(Task to complete) Which header files are included with #include lines in the code example of the GitHub-style thread on a parallel loop with generic reduction? List them all.

──────── Excerpt provided

[Core] Parallel Loop with Generic Reduction #12195

matekelemen · 2024-03-16T22:59:52Z

Changes

Add a parallel for loop with thread local storage and an extra functor that performs reduction on each storage in a single thread after it finished its chunk of the loop.

This allows defining reductions on the fly, allowing for the implementation of more complex logic without overpopulating reduction_utilities.

Example

An example for usage is building a set "in parallel". Each thread computes part of the set, which then gets unified into the final one during reduction. The following example collects every round number between 0 and 99:

// --- Core Includes ---
#include "utilities/parallel_utilities.h" // block_for_each

// --- STL Includes ---
#include <unordered_set> // unordered_set
#include <numeric> // iota
#include <vector> // vector
#include <iostream> // cout


int main(){
    using Container = std::vector<int>;

    // Construct a range of integers between 0 and 99
    Container container(1e2);
    std::iota(container.begin(), container.end(), 0);

    // Define the thread-local storage
    using TLS = std::unordered_set<Container::value_type>;
    TLS round_numbers;
    
    // Perform the loop and reduction
    Kratos::block_for_each(
        container,
        round_numbers,
        [](Container::value_type Value, TLS& rTls) -> void {
            if (!(Value % 10)) rTls.insert(Value);
        },
        [&round_numbers](TLS& rTls) mutable -> void {
            for (auto item : rTls) round_numbers.insert(item);
        }
    );

    // Print the unified results
    for (auto item : round_numbers) {
        std::cout << item << "\n";
    }
}

Possible output:

philbucher

Not sure how I feel abt this TBH

You replace the reductor by an extra lambda function if I understand right?

You could easily do the example you mention with the existing interface

Do you have a usecase where the existing one doesn't work?

matekelemen · 2024-03-17T13:55:49Z

You replace the reductor by an extra lambda function if I understand right?

more or less yes. The key is that the lambda function is an instance the user creates at the location of the loop, while existing reductions are instantiated in for_each, and thus cannot refer to local state.

You could easily do the example you mention with the existing interface

Do you have a usecase where the existing one doesn't work?

The current interface is general enough to allow doing mostly anything, but it's ill-suited for a couple of applications.

One gripe I have with it is that you need to define a class for every kind of reduction. If your reduction is highly specific to your problem, you'd basically have to define a class that gets used only once.

However, the major issue is what I mentioned earlier: reductions cannot store local state (reference local variables), nor do they support thread local storage. So the only way of getting local state into the reduction is via the return value of the parallel function. This is extremely hackish and I would immediately block any PR that tried doing this.

For example, take the inverse of the problem in the example: you have an existing set of integers between 0 and 99, and you want to remove all round numbers that appear in the range you're looping over. With the current interface, you'd have to capture the existing set in the functor and forward the pointer in its return value ...

────────────────
──────── Exercise data

{"formula": "amorphous 1:1:4 indium-gallium-zinc oxide", "case": "Zn atom (bonded to 4 O; 3.32 Å from the defect) at an O vacancy (charge +2; the missing O was bonded to 4 Zn; nearest metals Zn at 2.0 Å, Zn at 2.1 Å, Zn at 2.2 Å, Zn at 2.8 Å and Zn at 3.3 Å)", "xc": "LAK on r2SCAN geometries", "remark": "such values missed their lab check; a learned potential made the glass", "⁶⁷Zn quadrupolar coupling constant C_Q [MHz]": -20.0}
{"formula": "LuAgPb", "sg": "P6̄2m", "case": "after r2SCAN structural relaxation", "xc": "r2SCAN + spin-orbit coupling", "average Fermi velocity [×10⁵ m/s]": 4.19}
{"formula": "SiPh(OMe)3 adsorbed on 4H-SiC(0001), with one OH on each top Si atom", "case": "associative (non-dissociative) adsorption at 0.56 nm⁻²", "xc": "r2SCAN+rVV10", "remark": "an idealized termination", "slab deformation energy [eV]": 0.14, "molecular deformation energy on adsorption [eV]": 0.06, "interaction term of the adsorption energy, with adsorbate and surface in their deformed geometries [eV]": -1.15, "non-local van der Waals contribution to the adsorption energy [eV]": -0.62}
{"formula": "beta-Ga₂O₃", "case": "(Ge_Ga–V_Ga) defect complex, charge -2, on the Ga site with 4 O at 1.84 to 1.87 Å, atom: O with 3 Ga at 1.89 to 1.94 Å, 2.0 Å from the defect", "xc": "DFT (r2SCAN)", "O Bader charge q (ground state) [e]": -1.27, "change in O Bader charge relative to the perfect crystal [e]": 0.04}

Computed values

HfZr2N3 in P21/m | PBE | lattice constant a: 5.613 angstrom | b lattice parameter: 3.233 angstrom | lattice constant c: 7.930 angstrom | density ρ: 9.300 g/cm3 | average nearest-neighbour interatomic distance: 2.265 angstrom | β (conventional cell): 90.04 °
cotunnite hafnium dioxide, biaxially strained by +2% in the (010) plane | PBE | lattice constant a: 5.664 angstrom | b lattice parameter: 3.280 angstrom | lattice constant c: 6.634 angstrom | density ρ: 11.34 g/cm3 | average nearest-neighbour interatomic distance: 2.159 angstrom | shortest bond length from Hf to its first coordination sphere: 2.141 angstrom; vs measured: unstrained HfO2 (tetragonal, P42/nmc): density = 10.01 g/cm³ (high-temperature phase)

────────────────

(Output of the task)
- utilities/parallel_utilities.h
- unordered_set
- numeric
- vector
- iostream